Top-level law enforcement meeting identifies police corruption, drug enforcement and anti-goonda action as priority areas

Published - February 22, 2023 12:12 am IST

A top-level meeting of law enforcers flagged the peril posed to public peace by police officers profiting from secret nexuses with criminals.

State Police Chief Anil Kant, who chaired the meeting, directed district police chiefs to report such clandestine alliances detrimental to law and order to the Police Headquarters.

Periodic intelligence reports generated by the State Special Branch resulted in departmental action against several “felonious” officers holding critical law and order positions recently.

Officials said that the so-called information-gathering relationship between officers and gangsters had, in some instances, incrementally evolved into a corrupt symbiosis and convergence of financial and political interests, imperilling public interest and the criminal justice system.

The police found that gangsters often funnel illicit proceeds from crime to their benefactors in the police department for protection. Environment crime and protection rackets were major avenues for police corruption.

The meeting was held against a strident opposition campaign against police highhandedness and criminal nexus.

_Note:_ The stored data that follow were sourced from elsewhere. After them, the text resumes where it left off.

Pd at the Mo Σ3 (111) symmetric tilt GB with [1-10] tilt axis (bcc), one segregated atom for every 0.69 nm² of boundary by r2SCAN (remark: not checked against measurements) → surface binding energy of the solute relative to a substitutional site in bulk Mo, negative for binding, at the most stable site on either fracture surface -1.70 eV
bare monoclinic HfO2(-111), ordered monolayer of the phosphonic acid C12H27O3P (R-PO(OH)2 → RPO3H* + H*, R = dodecyl, H* on a surface anion), 2.29 molecules per nm², 1 per cell by BEEF-vdW on rev-vdW-DF2 geometries (remark: not checked against measurements; protons moved, so the layer isn't quite the equation's product) → energy of reaction per attached molecule starting from the unfunctionalised substrate and the gas (negative if downhill) -3.69 eV
gaseous Ru(OH)4⁻, anion of: tetrahydroxoruthenium by ωB97M-V//ωB97X-D3(BJ) → multiplicity of the electronic ground state 4
the gas-phase dissociation Ti(tBu)Cl3 → TiCl3 + tBu by ωB97M-V//ωB97X-D3(BJ) (remark: not checked against measurements) → dissociation energy at 0 K 1.84 eV
MIM structure with a monoclinic HfO2(010) dielectric, TiN(001) electrodes and 3.7 × 10¹⁴ cm⁻² of excess O, O atom (bonded to 3 Hf at 2.00 to 2.08 Å; 3.1 Å from the defect's centre; 4.4 Å into the monoclinic HfO2(010) from the electrode's outer plane) at interstitial O (1.7 Å into the monoclinic HfO2(010) from the electrode's outer plane) in a stack by r²SCAN ΔSCF (remark: atoms' shifts narrowly missed their lab check; one small model of the interface; includes a wider rearrangement of the stack; the oxide's binding energies are probably too high) → O 1s core-electron binding energy (CEBE) from the Fermi level, with one-line calibration to experiment 530.75 eV
the aqueous reaction HF + V(O)(OH)2(OV(O)(OH)2) → V(O)F(OH)2 + V(O)(OH)3, undissociated molecules at 1 mol/L in pure water, no explicit solvent by ωB97M-V/C-PCM//B3LYP-D4 (remark: checked against only a few measurements) → reaction free energy at 25 °C -19.0 kJ/mol
gas-phase reaction InCpMe2 → InCpMe + Me by a collision-limit estimate on CCSD(T)//PBE0-D3(BJ) (remark: not checked against measurements) → log10(k∞,max/s⁻¹) at 200 °C -8.0, log10(k∞,max/s⁻¹) at 300 °C -3.3, log10(k∞,max/s⁻¹) at 400 °C 0.0
H–Os pair (neutral atoms, isolated), lowest electronic state found, relative to the separated-atom limit by scalar-relativistic r²SCAN (remark: not checked against measurements; lacks spin-orbit coupling, which matters here) → two-body interaction energy at 0.45 Å separation 179.6 eV, two-body interaction energy at 0.5 Å separation 131.4 eV, two-body interaction energy at 0.6 Å separation 72.45 eV, two-body interaction energy at 0.7 Å separation 40.91 eV, two-body interaction energy at 0.8 Å separation 23.06 eV, two-body interaction energy at 0.9 Å separation 12.49 eV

Computed values

| Compound | Symmetry | experiment | Method | Mean atomic volume [Å³ per atom] |
|---|---|---|---|---|
| silicon diselenide (SiSe$_2$) | I$\bar{4}$2d | SiSe2 (Ibam): volume 28.25 Å³/atom (diffraction) | r2SCAN meta-GGA | 26.4 |
| cesium tin lead antimonide Cs$_4$Sn$_3$PbSb$_4$ | P3m1 | - | PET-MAD-S 1.6 (machine-learned potential) | 42.1 |
| Co-Cu-Sn compound CoCuSn$_8$ | C222 | - | r2SCAN meta-GGA | 23.0 |
| La-Rh-In compound LaRh$_2$In$_3$ | P6/mmm | - | r2SCAN meta-GGA | 21.6 |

Hf6C5N in C2/m; PBEsol; density: 13.09 g/cc; decomposition energy (negative if stable): -3 meV per atom; density of states at the Fermi level: 0.16 per eV per atom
When cubic CuNi (space group Pm-3m) is calculated with MEAM (force field), the volume per atom is 11.3 Å³/atom.
We ran PET-OMat-S (machine-learned potential) on trigonal Al2InN4Sc (space group P3m1) and found that its volume per atom is 12.9 Å³/atom.
Experimentally, Au (Fm-3m) has a volume of 16.88 Å³/atom (293 K, diffraction). When Au is calculated with PBEsol, the volume per atom is 17.0 Å³/atom.
When trigonal AlBNP (space group P3m1) is calculated with SevenNet-0 (machine-learned potential), the volume per atom is 11.6 Å³/atom.
When MnMoO4 (C2/m) is measured, the volume is 14.23 Å³/atom (diffraction). When orthorhombic MnMoO4 (space group Cmmm) is calculated with PET-OMat-S (machine-learned potential) (remark: doubtful: it relaxed to a cell whose proportions differ from the given one's by over 8%), the volume per atom is 11.1 Å³/atom.
We ran PBEsol on rhombohedral In2N5Sc2Y (space group R-3m) (biaxial ε_∥ = +1.6%, (0001) plane) and found that its volume per atom is 12.6 Å³/atom.
When trigonal AlGaInP3 (space group P3m1) is calculated with optB88-vdW, the volume per atom is 23.1 Å³/atom.
Experimentally, O7Sn2Sr3 (Cmcm) has a volume of 14.12 Å³/atom (diffraction). We ran rigid-ion Morse (force field) on tetragonal O7Sn2Sr3 (space group I4/mmm) and found that its volume per atom is 14.4 Å³/atom.
When Ba2FeNbO6 (space group P4/mmm) (-1% biaxial strain in the (110) plane) is calculated with PET-OMat-S (machine-learned potential) (remark: not the ground state), the volume per atom is 13.8 Å³/atom.
In the lab, unstrained CaMg2Sb2 (P-3m1) shows a volume of 28.51 Å³/atom (diffraction). When trigonal CaMg2Sb2 (space group P-3m1) (+0.5% [11-20] uniaxial strain) is calculated with PBE, the volume per atom is 28.9 Å³/atom.
When hexagonal BInNP (space group P-6m2) is calculated with PET-OMAD-S+D3(BJ) (machine-learned potential) (remark: doubtful: it relaxed to a cell whose proportions differ from the given one's by over 8%), the volume per atom is 15.6 Å³/atom.
When rhombohedral AlInPSb (space group R3m) (biaxial ε_∥ = -1%, (0001) plane) is calculated with PBEsol, the volume per atom is 26.8 Å³/atom.
When NbTaC2 (space group P4/mmm) is calculated with PBE, the volume per atom is 11.2 Å³/atom.
When rhombohedral AlGa2InO6 (space group R3) (+1.5% [0001] uniaxial strain) is calculated with SevenNet-0 (machine-learned potential), the volume per atom is 10.5 Å³/atom.
When trigonal S3Se7Sn5 (space group P3m1) (biaxial ε_∥ = -1.5%, (0001) plane) is calculated with SevenNet-0+D3(BJ) (machine-learned potential), the volume per atom is 23.6 Å³/atom.
As measured, unstrained NW (P-6m2) has a volume of 10.23 Å³/atom (diffraction). We ran PBE on hexagonal NW (space group P-6m2) (+0.75% [11-20] uniaxial strain) and found that its volume per atom is 10.4 Å³/atom.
First-principles data

ZnAs (zinc monoarsenide) [Pbca], [010] axis strained uniaxially by -2.4% by PBEsol (remark: without LO-TO splitting) => highest phonon wavenumber at q = 0 (without LO–TO splitting) 255 cm^-1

When Li$_3$MgNi$_4$O$_8$ [R$\bar{3}$m] is calculated with DFT-r2SCAN, the transmittance of daylight through a film 10 nm thick is 61 %, the plasmonic quality −ε1/ε2 at 633 nm is 0.00, the reflectance at 633 nm is 25 %, the contrast of the reflectance between polarisations at 633 nm is 9 points, the mean ε2 of the transitions between bands from 800 to 2500 nm is 7.7 and the mean absorption of a small sphere in water from 700 to 1350 nm is 5.7 μm² per μm³.

We ran DFT-r2SCAN on Pr$_2$BiN [P4/nmm] and found that its transmittance of daylight through a film 10 nm thick is 35 %, its plasmonic quality −ε1/ε2 at 633 nm is 0.00, its reflectance at 633 nm is 37 %, its contrast of the reflectance between polarisations at 633 nm is 1 points, its mean ε2 of the transitions between bands from 800 to 2500 nm is 9.5 and its mean absorption of a small sphere in water from 700 to 1350 nm is 4.2 μm² per μm³.

We ran DFT-r2SCAN on antiperovskite Y$_3$AlC and found that its transmittance of daylight through a film 10 nm thick is 24 %, its plasmonic quality −ε1/ε2 at 633 nm is 0.00, its reflectance at 633 nm is 43 %, its contrast of the reflectance between polarisations at 633 nm is 0 points, its mean ε2 of the transitions between bands from 800 to 2500 nm is 17.4 and its mean absorption of a small sphere in water from 700 to 1350 nm is 4.85 μm² per μm³.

The SPC said the police should identify and prosecute the black sheep in their midst without giving wrongdoers any loophole for dodging legal jeopardy.

The meeting called for the speedy execution of long pending warrants and measures to improve the conviction rate. It decided to apply the KAAPA provision for the preventive detention of habitual offenders more proactively. The conference also spotlighted drug enforcement and anti-hoodlum drive as priority policing areas.

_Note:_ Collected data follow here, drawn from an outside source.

DFT results

Formula  Space group  Theory  Result
rhombohedral LaH2I  No. 166  SevenNet-0+D3(BJ) (machine-learned potential)  C44 4.28 GPa; Poisson's ratio (Voigt–Reuss–Hill average) 0.295
mu-Ta6Ni7  -  EAM (force field)  C44 34.93 GPa; Poisson's ratio (Voigt–Reuss–Hill average) 0.356; vL (polycrystal) 4.070 km s⁻¹; transverse elastic wave velocity in the polycrystal 1.926 km s⁻¹; Debye temperature ΘD from the average sound velocity 270.0 K
TiPd5Cu2  I4/mmm  PET-MAD-S 1.6 (machine-learned potential)  C44 89.91 GPa; Poisson's ratio (Voigt–Reuss–Hill average) 0.304; vL (polycrystal) 4.796 km s⁻¹; transverse elastic wave velocity in the polycrystal 2.546 km s⁻¹; Debye temperature ΘD from the average sound velocity 350.6 K
tetragonal MnGaSi  No. 139  PET-OMat-S (machine-learned potential)  C44 61.91 GPa; Poisson's ratio (Voigt–Reuss–Hill average) 0.269; vL (polycrystal) 5.989 km s⁻¹; transverse elastic wave velocity in the polycrystal 3.366 km s⁻¹; Debye temperature ΘD from the average sound velocity 466.8 K
rhombohedral Po2Bi2S  No. 166  DFT-LDA  C44 29.24 GPa; Poisson's ratio (Voigt–Reuss–Hill average) 0.280
BaIrRhB2  I-4m2  SevenNet-l3i5 (machine-learned potential)  C44 10.96 GPa; Poisson's ratio (Voigt–Reuss–Hill average) 0.340; vL (polycrystal) 4.008 km s⁻¹; transverse elastic wave velocity in the polycrystal 1.974 km s⁻¹; Debye temperature ΘD from the average sound velocity 251.7 K
Zr2Ta3C5  I4/mmm  MACE-MPA-0 (machine-learned potential)  C44 191.2 GPa; Poisson's ratio (Voigt–Reuss–Hill average) 0.234; vL (polycrystal) 7.446 km s⁻¹; transverse elastic wave velocity in the polycrystal 4.386 km s⁻¹; Debye temperature ΘD from the average sound velocity 634.2 K
trigonal PbHgSSe  No. 156  PET-MAD-S 1.6 (machine-learned potential)  C44 9.53 GPa; Poisson's ratio (Voigt–Reuss–Hill average) 0.370
Nb2Ru  Fmmm  MACE-MPA-0 (machine-learned potential)  C44 57.18 GPa; Poisson's ratio (Voigt–Reuss–Hill average) 0.390; vL (polycrystal) 5.592 km s⁻¹; transverse elastic wave velocity in the polycrystal 2.377 km s⁻¹; Debye temperature ΘD from the average sound velocity 313.6 K
rhombohedral Y2CSe  No. 166  r2SCAN meta-GGA  C44 76.62 GPa; Poisson's ratio (Voigt–Reuss–Hill average) 0.213; vL (polycrystal) 6.022 km s⁻¹; transverse elastic wave velocity in the polycrystal 3.638 km s⁻¹; Debye temperature ΘD from the average sound velocity 439.6 K
rhombohedral AlMgZnSbO6  No. 146  SevenNet-l3i5+D3(BJ) (machine-learned potential)  C44 89.99 GPa; maximum phonon frequency at Γ (simulation cell) 722.8 cm^-1; mixing enthalpy with respect to R3 AlZn2SbO6 and R3 AlMg2SbO6 0.031 meV per atom; Poisson's ratio (Voigt–Reuss–Hill average) 0.280; vL (polycrystal) 7.601 km s⁻¹; transverse elastic wave velocity in the polycrystal 4.202 km s⁻¹
tetragonal In4SbSe3  No. 139  PET-MAD-S 1.6 (machine-learned potential)  C44 23.68 GPa; Poisson's ratio (Voigt–Reuss–Hill average) 0.286; vL (polycrystal) 3.763 km s⁻¹; transverse elastic wave velocity in the polycrystal 2.059 km s⁻¹; Debye temperature ΘD from the average sound velocity 231.4 K
rhombohedral MgHf2C  No. 166  SevenNet-0 (machine-learned potential)  C44 18.45 GPa; Poisson's ratio (Voigt–Reuss–Hill average) 0.339; vL (polycrystal) 3.901 km s⁻¹; transverse elastic wave velocity in the polycrystal 1.927 km s⁻¹; Debye temperature ΘD from the average sound velocity 243.1 K
Ru2Co3Ni5  P3m1  PET-OMat-S (machine-learned potential)  C44 78.93 GPa; Poisson's ratio (Voigt–Reuss–Hill average) 0.308
tetragonal BaGeP2  No. 122  PET-OMAD-S (machine-learned potential)  C44 15.56 GPa; Poisson's ratio (Voigt–Reuss–Hill average) 0.311; vL (polycrystal) 4.065 km s⁻¹; transverse elastic wave velocity in the polycrystal 2.129 km s⁻¹; Debye temperature ΘD from the average sound velocity 241.9 K
tetragonal TaVSi  No. 129  PET-OMat-S (machine-learned potential)  C44 109.1 GPa; Poisson's ratio (Voigt–Reuss–Hill average) 0.330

The police also flagged the need for field test kits to detect drug impairment in drivers, particularly those at the wheel of public transport buses and freight vehicles.

The meeting also reviewed the treatment received by petitioners at police stations and the quality and rapidity of law enforcement’s response to distress calls from the public. It concluded that improvement was required on both fronts. The law enforcement’s Emergency Response Support System (112) needed to respond more emphatically and speedily to emergency calls.

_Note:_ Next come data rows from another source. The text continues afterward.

Calculated properties

Sc2Y2La (P4/mbm) | r²SCAN | interband contribution to ε_2 at 3 eV 8.9 | interband contribution to ε_2 at 5 eV 3.9
CuAu2InTe4 (I-42m) | r2SCAN+rVV10 | In quadrupolar coupling magnitude 17.7 MHz | highest NQR transition frequency for In 2.96 MHz | V_zz at the Te nucleus -15.0 ×10²¹ V/m² | asymmetry parameter of the electric field gradient at Te 0.06
ZrV3B4 (Pmm2) | r²SCAN | volume-specific absorption cross-section σ_abs/V of a small sphere in H₂O (400–700 nm) 12 μm²/μm³ | volume-specific absorption cross-section σ_abs/V of a small sphere in H₂O (700–1350 nm) 4.8 μm²/μm³
PdLa4Ge2 (I-42d) | r²SCAN | La 5d partial density of states at the Fermi level per eV per La atom 1.06 | La 4f partial density of states at the Fermi level per eV per La atom 0.080 | Pd 4d partial density of states at the Fermi level per eV per Pd atom 0.11 | Ge 4s partial density of states at the Fermi level per eV per Ge atom 0.017 | Ge 4p partial density of states at the Fermi level per eV per Ge atom 0.22
C6H12F6O8S4Sr (C2/c) | r2SCAN+rVV10 | C44 9.6 GPa | C55 9.3 GPa | C66 6.1 GPa | C15 -0.1 GPa | C25 -1.1 GPa | C35 -2.4 GPa
HgPF6Br (P1) | r2SCAN+rVV10 | electron band mass 0.47 m_e
Ga2Au3Ca3 (Cmcm) | r²SCAN | Ca 3d partial density of states at the Fermi level per eV per Ca atom 0.46 | Au 5d partial density of states at the Fermi level per eV per Au atom 0.080 | Ga 4s partial density of states at the Fermi level per eV per Ga atom 0.035 | Ga 4p partial density of states at the Fermi level per eV per Ga atom 0.71
GaZn2 (Cmcm) | r²SCAN | reflectance at 450 nm 89 % | reflectance at 550 nm 85 % | reflectance at 633 nm 81 % | reflectance at 650 nm 81 %
VTa4S8 (P63/mmc) | r²SCAN | volume per atom 18.1 Å^3/atom
Ir2Rh3Y2B4 (Fmmm) | r²SCAN | modulus of elasticity in shear 107 GPa | Young's modulus (Y) 275 GPa | ν 0.28 | density ρ 10.2 g/cm^3 | bulk modulus 208 GPa | elastic anisotropy index Aᵁ 0.29
InAgY6 (I4/mmm) | r²SCAN | n(In 5p) per atom summed over filled states 2.7 | occupied In 5p band center relative to the Fermi level -1.63 eV
RhCuTlCl6 (C2) | r2SCAN+U+rVV10 | T_N 3.5 K | T_ord (mean field) 4.8 K | Curie–Weiss θ -0.56 K | bandwidth of the spin-wave dispersion 3.2 meV
VFeCl6 (C2/c) | r2SCAN+U+rVV10 shifted to the HSE06 gap | principal refractive index at 589 nm (axis inclined 4° to c) 2.04 | principal refractive index at 589 nm (axis close to the bc-plane normal) 2.18 | RI at 589 nm (along b) 2.19
GaZn2AuSr (Imm2) | r²SCAN | volume per atom 20.8 Å^3/atom
MoO(P2O7) (Pnma) | r²SCAN | n(Mo 4d) per atom summed over filled states 3.4 | VBM-referenced center of mass of the occupied Mo 4d partial DOS -5.40 eV | n(P 3p) per atom summed over filled states 1.1 | VBM-referenced center of mass of the occupied P 3p partial DOS -6.09 eV | n(O 2p) per atom summed over filled states 4.9 | VBM-referenced center of mass of the occupied O 2p partial DOS -3.64 eV
LaPS (Pnma) | r²SCAN | interband contribution to ε_2 at 0.5 eV 11 | interband contribution to ε_2 at 0.75 eV 6.9 | interband contribution to ε_2 at 1 eV 5.2 | interband contribution to ε_2 at 1.25 eV 5.4 | interband contribution to ε_2 at 1.5 eV 4.6 | interband contribution to ε_2 at 2 eV 4.8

The police department’s general approach to the public had registered a qualitative improvement. However, “isolated incidents” of official misconduct and a lack of empathy for complainants, especially women, children and those hailing from marginalised sections of society, tarnished the department’s people-friendly image. Mr. Anil Kant announced a policy of zero tolerance for such misdemeanours.

He announced a special scheme to reduce cybercrime and a programme to prevent fly-by-night banking business operators from escaping with depositors’ life savings. The police would also crack down on Ponzi schemes operating under different guises in the State. The conference also considered accident reduction programmes via identifying and mitigating blackspot localities and surprise inspections of stations to detect illegal confinement and third-degree.